Algeria’s ailing, 81-year-old president, Abdelaziz Bouteflika, announced his candidacy for a fifth term last month in the quietest manner possible, issuing a statement to the state news agency. Given his health problems, which have kept him largely out of the public eye in recent years, analysts speculated that Bouteflika was incapable of launching his re-election bid any other way.
The response by Algerians, however, has been anything but quiet. In recent days, they’ve taken to the streets in the biggest protests in Algeria since the Arab uprisings of 2011, and the government is bracing for more large-scale mobilizations. Radio France Internationale reported on Friday that police were deployed at major government buildings in the capital, Algiers, and were also patrolling the city’s main roads.
Writing for The Washington Post, M. Tahir Kilavuz, a political scientist at the University of Notre Dame, argues that the protests are not anti-regime so much as anti-Bouteflika. There is no real chance of another candidate winning the presidential election planned for April 18, and Algerians resent the prospect of being governed, at least officially, for another five years by a man who is visibly not up to the job. “If the regime decided on another consensus candidate who is not a contentious figure,” Kilavuz writes, “we probably would not see such protests.”
Others have taken issue with this interpretation, though. Journalist Hamdi Baala, reporting from Algiers, wrote on Twitter on Thursday that the slogans at protests he’s attended “were not just against Bouteflika but against the entire regime.” He said popular chants have included “A free and democratic Algeria” and “The people want to change the regime.”

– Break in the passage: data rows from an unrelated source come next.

AlAg3La2 in Fmmm / ML-r2SCAN meta-GGA / elastic tensor component C33 80 GPa
Ga6Cu5 in Cmmm / ML-r2SCAN meta-GGA / elastic tensor component C33 155 GPa
MnCaGe2O7 in C2 / ML-r2SCAN+U / elastic tensor component C33 236 GPa
CoHf6Ge2 in P-62m / ML-r2SCAN meta-GGA / elastic tensor component C33 188 GPa
SnMnAg2Se4 in Pmn2_1 / ML-r2SCAN+rVV10 / elastic tensor component C33 72 GPa
WGa2Al2Ta in Cmcm / ML-r2SCAN meta-GGA / elastic tensor component C33 306 GPa
Y18Tc3C3O17F6 in C2/m / ML-r2SCAN meta-GGA / elastic tensor component C33 183 GPa
Mn2Ca2C2N in C2/m / ML-r2SCAN meta-GGA / elastic tensor component C33 174 GPa
Y8ZnSe3S4 in R-3m / ML-r2SCAN meta-GGA / elastic tensor component C33 124 GPa
Rh21Sn5Ga6Mg4Ca in P1 / ML-r2SCAN meta-GGA / elastic tensor component C33 254 GPa
Ba2SrSi3Mo3O18 in P4mm / ML-r2SCAN meta-GGA / elastic tensor component C33 80 GPa
SrCuGaSe3 in P21/m / ML-r2SCAN+rVV10 / elastic tensor component C33 91 GPa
compound & space group & system & method & remark & result \\
\hline
crystalline Zr3Be on amorphous ZrO2 & - & - & ML-DFT-r2SCAN & a learned potential made the glass; this method failed a lab check & effective gate work function φ_m,eff 3.6 eV \\
Dy2MgS4 & I-42d & - & ML-DFT-r2SCAN & 4f levels left out & predicted bandgap 2.5 eV \\
NaV2Se3 & Cmcm & - & ML-DFT-r2SCAN & without LO-TO splitting & highest-frequency Γ mode without LO–TO splitting 300 cm⁻¹ \\
Sc3Si/amorphous HfO2 interface & - & - & ML-DFT-r2SCAN & a learned potential made the glass; this method failed a lab check & effective gate work function φ_m,eff 3.3 eV \\
melt-quenched amorphous Sb55Te31S14 (at.%) & - & - & ML-r2SCAN+rVV10 & a learned potential made the glass & mass per unit volume 5.6 g/cc \\
amorphous La55Al23Si22 oxide & - & - & ML-DFT-HSE06 & a learned potential made the glass & predicted band gap E_g including band-tail states 5.4 eV \\
ML Bi2Te3 on a Pt(100) electrode & - & - & ML-r2SCAN+rVV10 with HSE06 band edges & this method failed a lab check & Schottky barrier to the conduction band -0.4 eV \\
GdKO2 & R-3m & - & ML-DFT-HSE06 & - & predicted bandgap 5.3 eV \\
Ba2Ca3Sb4 & P21/c & - & ML-DFT-HSE06 & - & predicted bandgap 0.8 eV \\
Ba2InBi4Pt2Au & P3m1 & - & ML-DFT-PBEsol & - & electron-phonon resistivity at 300 K 53 micro-ohm cm \\
melt-quenched amorphous Ge25Si55S20 (at.%) & - & - & ML-r2SCAN+D3 & a learned potential made the glass & formation energy -0.3 eV atom⁻¹ \\
CsMgHg2PO6 & P1 & - & ML-DFT-r2SCAN & - & CBM effective mass 0.6 m₀ \\
C2/c LaNbO4(010) on F-43m ZrCoBi(110) & - & - & ML-r2SCAN+rVV10 with HSE06 band edges & - & hole barrier from LaNbO4 into ZrCoBi -3.9 eV \\
AgInMg2Te4 & I-42m & silver vacancy (V_Ag), at the defect's most favorable μ limit & ML-r2SCAN with HSE06 band edges & further charges may be stable & ΔH_f (E_F = E_VBM + E_g/2) 0.3 eV \\
Fe2Ge2Ni & Pmma & (001) slab & ML-DFT-r2SCAN & - & WF 4.7 eV \\
melt-quenched amorphous HfO2–Al2O3–SiO2 (63.3 mol% HfO2, 13 mol% Al2O3, 23.7 mol% SiO2) & - & - & ML-r2SCAN with HSE06's shift & a learned potential made the glass; this method failed a lab check & predicted E_Tauc 5.8 eV \\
Values estimated by a neural network.

an ML model of the study of adsorption in HSE06 (starting from r2SCAN's structures) run on Co₅Fe₄AlMg₈(001) surface [C2, no. 5] finished: energy of hydrogen adsorption with the Heyd–Scuseria–Ernzerhof (HSE06) functional = -0.49 eV
ML-RPBE run on TiO(101̄2) surface [P6̄2m, no. 189] finished: DFT (RPBE) adsorption energy for H* = -0.78 eV
ML-r²SCAN run on Co₃HN(100) surface [Pm3̄m, no. 221] finished: H adsorption energy (r2SCAN) = -0.49 eV
an ML model of the study of adsorption in HSE06 (starting from r2SCAN's structures) run on Sc6AlBi2 [P-62m], (11-21) surface finished: HSE06 adsorption energy of OH = -2.85 eV
an ML model of the study of adsorption in HSE06 (starting from r2SCAN's structures) run on PbSc₂C MAX phase(112̄0) surface finished: energy of nitrogen adsorption with the Heyd–Scuseria–Ernzerhof (HSE06) functional = -1.14 eV
ML-r²SCAN run on Al₉TaSc₂(110) surface [P4/mmm, no. 123] finished: F adsorption energy (r2SCAN) = -2.02 eV
an ML model of the study of adsorption in HSE06+D4 (starting from r2SCAN's structures) run on In₃PdMg₁₂(001) surface [P4/mmm, no. 123] finished: H₂O adsorption energy (HSE06+D4) = -0.68 eV
an ML model of the study of adsorption in HSE06+D4 (starting from r2SCAN's structures) run on CuFe₃Ga₄Zr₇(112) surface [P4/mmm, no. 123] finished: CH₃ adsorption energy (HSE06+D4) = -0.46 eV
an ML model of the study of adsorption in HSE06 (starting from r2SCAN+rVV10's structures) run on Cr₁₆SiB₁₅(113) surface [Amm2, no. 38] finished: energy of oxygen adsorption with the Heyd–Scuseria–Ernzerhof (HSE06) functional = -1.13 eV
an ML model of the study of adsorption in HSE06 (starting from r2SCAN+rVV10's structures) run on DyCo4Ag [F-43m], (111) surface finished: energy of oxygen adsorption with the Heyd–Scuseria–Ernzerhof (HSE06) functional = -1.20 eV
ML-RPBE run on TaCoGe [Pnma], (210) surface finished: CO adsorption energy (RPBE) = -1.83 eV
ML-RPBE run on Hf₂Pr₂O₇ pyrochlore(110) surface finished: DFT (RPBE) adsorption energy for O* = 0.32 eV
ML-RPBE run on P₃Re₂O₁₂(011) surface [Pbcn, no. 60] finished: CO adsorption energy (RPBE) = -1.46 eV
ML-RPBE run on YMn6P8 [R-3], (11-20) surface finished: DFT (RPBE) adsorption energy for C* = 2.82 eV
ML-RPBE run on Au₂Pd₅Sb(001) surface [I4/mmm, no. 139] finished: DFT (RPBE) adsorption energy for H* = -0.16 eV
an ML model of the study of adsorption in HSE06+D4 (starting from r2SCAN's structures) run on Mg₆SrGe₂(001) surface [P4/mmm, no. 123] finished: HSE06+D4 adsorption energy of hydrogen = -0.15 eV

PdCu/ZnS(110) interface
functional: ML-DFT (r2SCAN)
interface energy: 0.97 J m-2

fcc Pd(100)/trigonal SrSb₂O₆(101̄1) interface
functional: ML-r²SCAN+rVV10 with HSE06 band edges
remark: this method failed a lab check
Schottky barrier to the conduction band: 1.39 eV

There has already been speculation that the protests could morph into something larger, perhaps even a “next Arab uprising.” Whether that happens will largely be dictated by the government’s response. This week, security forces showed signs of wanting to curb the protests, arresting 40 journalists, including one who plans to run against Bouteflika. But repressive tactics could backfire by stoking public anger even further.
The country’s leaders, meanwhile, don’t seem inclined to deviate from their current course. According to Bouteflika’s campaign manager, the president formally submitted his re-election papers on Sunday.